Starting in 2011, the charity invited media decision-makers to sit down with trans people. Typically three trans people, four senior journalists and a facilitator from On Road Media would meet for a coffee or lunch somewhere nice, with the aim of familiarising and humanising the trans experience. The approach was remarkably effective in countering the casual cruelty of much coverage at the time—it’s much harder to use people as headline fodder after you’ve broken bread with them.
But I wonder to what extent the demands of transactivists now so familiar to us all were made at those coffees and lunches. Was it ever made clear that the central one wasn’t really an end to salacious and mean-spirited coverage, but that men should be allowed into any female-only space if they said they were women, and vice versa? In other words, did the media participants understand that they were being asked to align their coverage with a quasi-religious belief system?
And more urgently, how now to push back and seek to reinstate the importance of accuracy regarding sex in reporting on stories where sex matters? I doubt sitting journalists down with detransitioners, or women who’ve self-excluded from rape-crisis centres that admit men, or female athletes who’ve lost out to transwomen, would do much to change things. If you haven’t yet noticed that men are stronger and faster than women, or that women are the ones who get raped and men are the ones who do the raping, or that children need safeguarding, I doubt you ever will.
No, it’s not lack of familiarity with the victims of transactivism that afflicts journalism today. I think the big problem is that the “ask” of campaigner for sex-based rights is completely different. Those All About Trans sessions created a narrative about a tiny number of marginalised people that followed two familiar scripts: that of contemptuous coverage of an oppressed minority; and that of the victim of tabloids’ thirst for a sensationalist story.

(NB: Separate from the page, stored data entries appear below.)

Compound  Symmetry  Functional  Remark  Highest optical phonon frequency at Γ [cm^-1]  experimental value
TbPO4  I41/amd  PET-OMat, harmonic, on a structure that the potential relaxed and DFT didn't  without LO-TO splitting  1008  highest zone-centre phonon 1048 cm⁻¹ (295 K, micro-Raman)
rutile-type F2Zn  -  r2SCAN, harmonic  without LO-TO splitting  521  highest zone-centre phonon 522 cm⁻¹ (rutile, single crystal, B2g, Raman)
trippkeite As2CuO4  -  vdW-DF2  without LO-TO splitting  681  highest zone-centre phonon 806.4 cm⁻¹ (tetragonal trippkeite (schafarzikite type), 295 K, Raman spectroscopy)
xenotime YPO4  I41/amd  r2SCAN, harmonic  without LO-TO splitting  1057  highest zone-centre phonon 1056 cm⁻¹ (295 K, micro-Raman)
AlCTi2 MAX phase  No. 194  DFT (r2SCAN)  without LO-TO splitting  651  -
ε-FeSi  -  PBEsol, harmonic, on the crystal relaxed again in that  without LO-TO splitting  476  highest zone-centre phonon 454 cm⁻¹ (cubic B20, single crystal, 4 K, far-infrared reflectivity)
Ag2O4W  No. 34  PET-MAD, harmonic, on a structure that the potential relaxed and DFT didn't  without LO-TO splitting  875  Ag2O4W (Fd-3m): highest zone-centre phonon 912 cm⁻¹ (powder, micro-Raman)
Cu3N  No. 221  MS2  without LO-TO splitting  678  Cu3N (cubic anti-ReO3, Pm-3m): highest zone-centre phonon 629.1 cm⁻¹ (film, FTIR reflectivity and transmissivity)
MAX-phase CGeV2  -  optB86b-vdW  without LO-TO splitting  682  -
delafossite CuFeO2  No. 166  PBE+D3  without LO-TO splitting  631  highest zone-centre phonon 692 cm⁻¹ (delafossite 3R rhombohedral, single crystal, 300 K, polarized micro-Raman)
B3 AlAs  -  BEEF-vdW  without LO-TO splitting  346  highest zone-centre phonon 363 cm⁻¹ (zinc blende, Raman)
FeMo2O8Rb  No. 164  r2SCAN+rVV10  without LO-TO splitting  979  -
orthorhombic K3S4Sb  -  optB86b-vdW  without LO-TO splitting  357  highest zone-centre phonon 390 cm⁻¹ (powder, Raman)
chalcopyrite GeP2Zn  -  r2SCAN, harmonic  without LO-TO splitting  394  highest zone-centre phonon 399 cm⁻¹ (optical phonon spectroscopy)
rock-salt CaSe  Fm-3m  r2SCANh  without LO-TO splitting  181  highest zone-centre phonon 168 cm⁻¹ (single crystal, infrared reflection)
EuGeKS4  No. 4  revPBE  without LO-TO splitting  380  -
Cs2O4S  No. 62  r2SCAN0  without LO-TO splitting  1188  -
zinc-blende BP  No. 216  PBE0  without LO-TO splitting  846  highest zone-centre phonon 794 cm⁻¹ (zinc blende, 300 K, Raman scattering)
B1 IK  -  PET-OMAD, harmonic, on a structure that the potential relaxed and DFT didn't  without LO-TO splitting  93  IK (Fm-3m): highest zone-centre phonon 101 cm⁻¹ (film, far-infrared transmission)
ClO3Rb  No. 160  PET-MAD, harmonic, on a structure that the potential relaxed and DFT didn't  without LO-TO splitting  935  -
tetragonal BiBrO  -  B3LYP  it relaxed far from the starting structure; without LO-TO splitting  499  -
PtSe2  No. 164  vdW-DF2  without LO-TO splitting  199  -
S3Ti  No. 11  PET-OMAD, harmonic, on a structure that the potential relaxed and DFT didn't  without LO-TO splitting  531  highest zone-centre phonon 559 cm⁻¹ (type B, Ag diatomic stretching mode, Raman scattering)
w-AlN  -  revPBE+D3  without LO-TO splitting  731  AlN (F-43m): highest zone-centre phonon 646 cm⁻¹ (film, infrared spectroscopic ellipsometry)
SrBi2Nb2O9  Cmc21  DFT (LDA)  without LO-TO splitting  890  -
B1 CrN  -  optB88-vdW  without LO-TO splitting  537  CrN (Fm-3m): highest zone-centre phonon 403 cm⁻¹ (film, 300 K, far-infrared ellipsometry)
rock-salt FRb  -  HSEsol  without LO-TO splitting  152  highest zone-centre phonon 156 cm⁻¹ (far-infrared reflection)
schafarzikite (FeO4Sb2)  -  r2SCAN+U, harmonic  without LO-TO splitting  731  highest zone-centre phonon 709 cm⁻¹ (polarised Raman)
Mn3O4  No. 141  hybrid DFT (HSE06)  without LO-TO splitting  675  highest zone-centre phonon 660 cm⁻¹ (tetragonal spinel, single crystal, 300 K, Raman scattering)
O4VY  No. 141  vdW-DF-cx  without LO-TO splitting  894  highest zone-centre phonon 891.1 cm⁻¹ (Raman)
K3YF6  P21/c  revTPSS  without LO-TO splitting  447  -
fluorite-type F2Sr  -  PET-MAD, harmonic, on a structure that the potential relaxed and DFT didn't  without LO-TO splitting  285  highest zone-centre phonon 383 cm⁻¹ (fluorite, 300 K)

Simulation summary

DFT (PBEsol) predicts that CuAu-I ordered InGaAs2 (P-4m2) (-0.75% biaxial strain in the (001) plane) has a volume of 25 Å³ per atom. r2SCAN meta-GGA gives rhombohedral Bi1 Ga1 In1 P1 (#160) a volume of 29 Å³ per atom. DFT-LDA gives Ge3ZrHf2O9 (P4/mmm) a volume of 13 Å³ per atom. DFT (PBEsol) predicts that L12 Ni$_3$Si (+1.2% biaxial strain in the (111) plane) has a volume of 11 Å³ per atom. DFT (PBE) predicts that CoPt2Ni (Cmmm) (-1% biaxial strain in the (010) plane) has a volume of 13 Å³ per atom. PET-OMat-S (machine-learned potential) gives trigonal C1 Hf1 N2 Nb2 (#156) (-1% biaxial strain in the (11-20) plane) a volume of 11 Å³ per atom. SevenNet-0 (machine-learned potential) predicts that tetragonal As2 Ba1 Mn1 Nb1 (#119) has a volume of 23 Å³ per atom. PBE+D3(BJ) gives β-GaSe (P63/mmc) a volume of 25 Å³ per atom. In experiments on it, the volume is 24.13 Å³/atom (diffraction). PET-MAD-S 1.6+D3(BJ) (machine-learned potential) gives tetragonal Cu1 In1 Se4 Zn2 (#121) (at 1.5 GPa) a volume of 23 Å³ per atom. EAM (force field) gives α′-CoFe (-2% biaxial strain in the (001) plane) a volume of 11 Å³ per atom. When unstrained CoFe (Pm-3m) is measured, the volume is 11.66 Å³/atom (diffraction). rev-vdW-DF2 gives PdSe2 (Pa-3) (+1.5% biaxial strain in the (010) plane) a volume of 20 Å³ per atom. In experiments on unstrained PdSe2 (Pbca), the volume is 21.20 Å³/atom (diffraction). rSCAN gives LaInO3 (P3m1) a volume of 14 Å³ per atom. Experiment gives LaInO3 (Pnma) a volume of 13.97 Å³/atom (295 K, diffraction). SevenNet-l3i5 (machine-learned potential) predicts that rhombohedral Hf1 O6 Pb2 Sn1 (#160) has a volume of 14 Å³ per atom. PET-OMat-S (machine-learned potential) predicts that tetragonal Co2 Ge1 Ru2 Si1 Zn2 (#115) has a volume of 13 Å³ per atom. optB86b-vdW gives monoclinic Ge1 Si2 (#12) a volume of 21 Å³ per atom. MEAM (force field) gives tetragonal Co3 Fe1 Mn1 Ni3 (#115) a volume of 11 Å³ per atom.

Calculated properties

pristine W(110), N atom (in C2H6N; bonded to 2 C, and to 2 W of the surface) of reacted Ta(NMe2)5 (split into C8H24N4Ta (on W) and C2H6N (on W)), surface concentration Γ = 0.88 nm⁻² | RPBE ΔSCF on r2SCAN+rVV10 geometries (remark: not checked against measurements; other products may be lower) | ΔE<sub>B</sub>(N 1s) relative to the site-averaged E<sub>B</sub> of N bound to 2 C and Ta in PDMAT vapor, after adding the adsorbate-free surface's work function 0.85 eV
alpha-Al2O3 [R-3c], C on O's site, charge -2, no free-carrier scattering, 1e20 defects/cm³ | PBEsol (partly with r2SCAN force constants) + T-matrix and Boltzmann transport (remark: the same calculation in r2SCAN missed its lab check on dopants that give free carriers; the change in the bonds probably reaches beyond the atoms calculated) | avg. phonon-defect scattering rate (ΔM only, f = 2 THz) 0.0017 ns⁻¹ | avg. phonon-defect scattering rate (ΔM only, f = 3 THz) 0.0083 ns⁻¹ | avg. phonon-defect scattering rate (ΔM only, f = 4 THz) 0.026 ns⁻¹ | avg. phonon-defect scattering rate (ΔM only, f = 6 THz) 0.14 ns⁻¹ | avg. phonon-defect scattering rate (ΔM only, f = 8 THz) 0.30 ns⁻¹ | avg. phonon-defect scattering rate (ΔM only, f = 12 THz) 6.7 ns⁻¹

## Ca3Cu4Si4 (No. 71)
r2SCAN meta-GGA results
average net Bader charge per Ca atom: 1.35 e
average net Bader charge per Cu atom: -0.27 e
average net Bader charge per Si atom: -0.74 e

## WCr2Rh9 (No. 160)
r2SCAN meta-GGA results
average net Bader charge per W atom: 1.10 e
average net Bader charge per Cr atom: 1.02 e
average net Bader charge per Rh atom: -0.35 e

Computed values

LDA run on monoclinic GeSSe (P21/c, #14) finished: electron effective mass m* = 0.69 mₑ
r²SCAN run on monoclinic GaInAg2GeO6 (C2, #5) finished: electron effective mass m* = 0.39 mₑ
GGA-PBEsol run on monoclinic sodium thallium bromide Na3Tl2Br5 (C2/m, #12) (remark: doubtful) finished: electron effective mass m* = 0.67 mₑ
HSE06 run on monoclinic potassium mercury telluride K2HgTe2 (C2/m, #12) finished: electron effective mass m* = 0.32 mₑ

Simulation summary

## LiYI4 in C2/m
PET-MAD-S 1.6+D3(BJ) (machine-learned potential) results
formation enthalpy: -1.80 eV per atom

## cubic Rb2PdH6 in Fm-3m
DFT (LDA) results
electron effective mass: 0.68 mₑ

Within MACE-MPA-0 (machine-learned potential), BaLaAgS3 (P21/m) is found to have a wavenumber of the lowest-lying optical phonon at the Brillouin zone centre (negative if imaginary) of 50.59 cm⁻¹.
Hg4ZnSe2Te3 (R3m) was studied in Stillinger-Weber (force field), where its wavenumber of the lowest-lying optical phonon at the Brillouin zone centre (negative if imaginary) equals 23.91 cm⁻¹.
InMg$_{7}$Sn$_{2}$ (I4/mmm, No. 139) was studied in PET-OMat-S (machine-learned potential), where its wavenumber of the lowest-lying optical phonon at the Brillouin zone centre (negative if imaginary) equals 54.32 cm⁻¹.
AuMg$_{2}$Sr (Cmcm, No. 63) was studied in GGA-PBEsol, where its wavenumber of the lowest-lying optical phonon at the Brillouin zone centre (negative if imaginary) equals 52.53 cm⁻¹.
Within SevenNet-l3i5+D3(BJ) (machine-learned potential), HgSe$_{2}$Sn (R3m, No. 160) is found to have a wavenumber of the lowest-lying optical phonon at the Brillouin zone centre (negative if imaginary) of 20.36 cm⁻¹.
Ti4CoCu3 (I4mm) was studied in GGA-PBEsol, where its wavenumber of the lowest-lying optical phonon at the Brillouin zone centre (negative if imaginary) equals 66.85 cm⁻¹.
ordered Hg$_{0.6}$Zn$_{0.4}$Te (C2, No. 5) was studied in Stillinger-Weber (force field), where its wavenumber of the lowest-lying optical phonon at the Brillouin zone centre (negative if imaginary) equals 54.48 cm⁻¹.
Within EAM (force field), AlCu$_{5}$Ni$_{6}$ (Immm, No. 71) is found to have a wavenumber of the lowest-lying optical phonon at the Brillouin zone centre (negative if imaginary) of 108.5 cm⁻¹.
Within EAM (force field), TiTaFeCo (F-43m) is found to have a wavenumber of the lowest-lying optical phonon at the Brillouin zone centre (negative if imaginary) of 178.6 cm⁻¹.
Fe5Ni6Cu (Cmmm) was studied in EAM (force field), where its wavenumber of the lowest-lying optical phonon at the Brillouin zone centre (negative if imaginary) equals 140.6 cm⁻¹.
AsSe$_{3}$Ti$_{3}$ (P6$_{3}$/m, No. 176) was studied in GGA-PBEsol, where its wavenumber of the lowest-lying optical phonon at the Brillouin zone centre (negative if imaginary) equals 83.14 cm⁻¹.
MnRh3Pt (P21/m) was studied in PET-OMat-S (machine-learned potential) (remark: not the ground state), where its wavenumber of the lowest-lying optical phonon at the Brillouin zone centre (negative if imaginary) equals 115.3 cm⁻¹.
Within PET-MAD-S 1.6 (machine-learned potential), CdHg$_{2}$S$_{3}$ (Cmc2$_{1}$, No. 36) is found to have a wavenumber of the lowest-lying optical phonon at the Brillouin zone centre (negative if imaginary) of 23.40 cm⁻¹.
La$_{3}$RuSn (P2$_{1}$/m, No. 11) was studied in GGA-PBEsol, where its wavenumber of the lowest-lying optical phonon at the Brillouin zone centre (negative if imaginary) equals 41.99 cm⁻¹.
Within PET-OMat-S (machine-learned potential), Hf$_{2}$Si$_{2}$Ta (P4/mbm, No. 127) is found to have a wavenumber of the lowest-lying optical phonon at the Brillouin zone centre (negative if imaginary) of 89.57 cm⁻¹.
CoNi$_{3}$Pt$_{3}$ (Imm2, No. 44) was studied in GGA-PBEsol, where its wavenumber of the lowest-lying optical phonon at the Brillouin zone centre (negative if imaginary) equals 64.29 cm⁻¹.
Within GGA-PBEsol, Ca$_{3}$GaZn$_{2}$ (P4/mmm, No. 123) is found to have a wavenumber of the lowest-lying optical phonon at the Brillouin zone centre (negative if imaginary) of 85.55 cm⁻¹.
Within GGA-PBEsol, Ag3Cu (P-6m2) is found to have a wavenumber of the lowest-lying optical phonon at the Brillouin zone centre (negative if imaginary) of 53.18 cm⁻¹.
Within GGA-PBEsol, CuIn$_{2}$Sn$_{2}$ (C2/c, No. 15) is found to have a wavenumber of the lowest-lying optical phonon at the Brillouin zone centre (negative if imaginary) of 34.60 cm⁻¹.
Within GGA-PBEsol, Hf3Zr3GaBi2 (P-62m) is found to have a wavenumber of the lowest-lying optical phonon at the Brillouin zone centre (negative if imaginary) of 75.23 cm⁻¹.
Within PET-OMat-S+D3(BJ) (machine-learned potential), PbCdI4 (C2/m) is found to have a wavenumber of the lowest-lying optical phonon at the Brillouin zone centre (negative if imaginary) of 31.91 cm⁻¹.
AlCoIrMn (F$\bar{4}$3m, No. 216) was studied in r²SCAN, where its wavenumber of the lowest-lying optical phonon at the Brillouin zone centre (negative if imaginary) equals 185.6 cm⁻¹.
Within GGA-PBEsol, AgAl$_{2}$AuO$_{4}$ (P$\bar{6}$m2, No. 187) is found to have a wavenumber of the lowest-lying optical phonon at the Brillouin zone centre (negative if imaginary) of 59.89 cm⁻¹, a ⟨ε$_{∞}$⟩ of 7.370 and an orientationally averaged refractive index in the long-wavelength limit of 2.715.
ordered Hf$_{0.5}$Ti$_{0.5}$N (P$\bar{3}$m1, No. 164) was studied in PET-MAD-S 1.6 (machine-learned potential), where its wavenumber of the lowest-lying optical phonon at the Brillouin zone centre (negative if imaginary) equals 77.93 cm⁻¹.
AsAuC$_{2}$Ta$_{4}$ (P$\bar{6}$m2, No. 187) was studied in PET-OMat-S (machine-learned potential), where its wavenumber of the lowest-lying optical phonon at the Brillouin zone centre (negative if imaginary) equals 61.83 cm⁻¹.
Within GGA-PBEsol, NO$_{2}$Zr$_{6}$ (Pnnm, No. 58) is found to have a wavenumber of the lowest-lying optical phonon at the Brillouin zone centre (negative if imaginary) of 86.74 cm⁻¹.
AgAlZr (I4mm, No. 107) was studied in EAM (force field), where its wavenumber of the lowest-lying optical phonon at the Brillouin zone centre (negative if imaginary) equals 108.5 cm⁻¹.
Within MACE-MPA-0 (machine-learned potential), NiRh$_{8}$ (I4/mmm, No. 139) is found to have a wavenumber of the lowest-lying optical phonon at the Brillouin zone centre (negative if imaginary) of 127.8 cm⁻¹.
Within PET-OMat-S (machine-learned potential), AlMnV$_{4}$ (P4/mmm, No. 123) is found to have a wavenumber of the lowest-lying optical phonon at the Brillouin zone centre (negative if imaginary) of 130.9 cm⁻¹.
Within SevenNet-l3i5 (machine-learned potential), Ga3Al2PSb4 (R3m) is found to have a wavenumber of the lowest-lying optical phonon at the Brillouin zone centre (negative if imaginary) of 31.04 cm⁻¹.
Fe$_{7}$Zr$_{6}$ (R$\bar{3}$m, No. 166) was studied in PET-OMat-S (machine-learned potential), where its wavenumber of the lowest-lying optical phonon at the Brillouin zone centre (negative if imaginary) equals 70.00 cm⁻¹.
AsCuMg (P3m1, No. 156) was studied in MACE-MPA-0 (machine-learned potential), where its wavenumber of the lowest-lying optical phonon at the Brillouin zone centre (negative if imaginary) equals 56.09 cm⁻¹.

These are things you can fix without anybody losing anything. But what I and other sex-realist campaigners want requires journalists to make a choice. They can give transactivists what they want by suppressing any story that touches on the harms done by self-ID, and replacing sex by gender identity right across their reporting. Or they can cover those stories properly, and inform their readers about people’s sex when sex is relevant, for example in stories about crime, sport and paediatric transition. They can’t do both.
And people who decided a decade ago that being kind to trans people cost nothing don’t want to have to choose. They want to “be kind” to everyone—and if you’re the person who says that’s not possible, why, then you’re a bitch. We see this in the framing of “trans widows” as harridans standing in the way of their husbands’, sorry wives’, self-actualisation. We see it in the way detransitioners are dismissed as fools who made the wrong choice for themselves and now want to stop “genuine trans people” from transitioning, and the way rape survivors who argue for single-sex spaces in which to recover are described as hateful bigots.
These are scarcely believable failures of empathy, and they’re all around us every day. And that’s because trans widows, detransitioners and rape survivors are saying the most unwelcome thing possible to virtue-signallers in the media and everywhere else: sometimes doing the right thing means saying no to people you would prefer not to upset; and sometimes, you can’t look good and feel good about yourself while pleasing everyone. That message will be a hard sell, but at least now I know what needs to be said.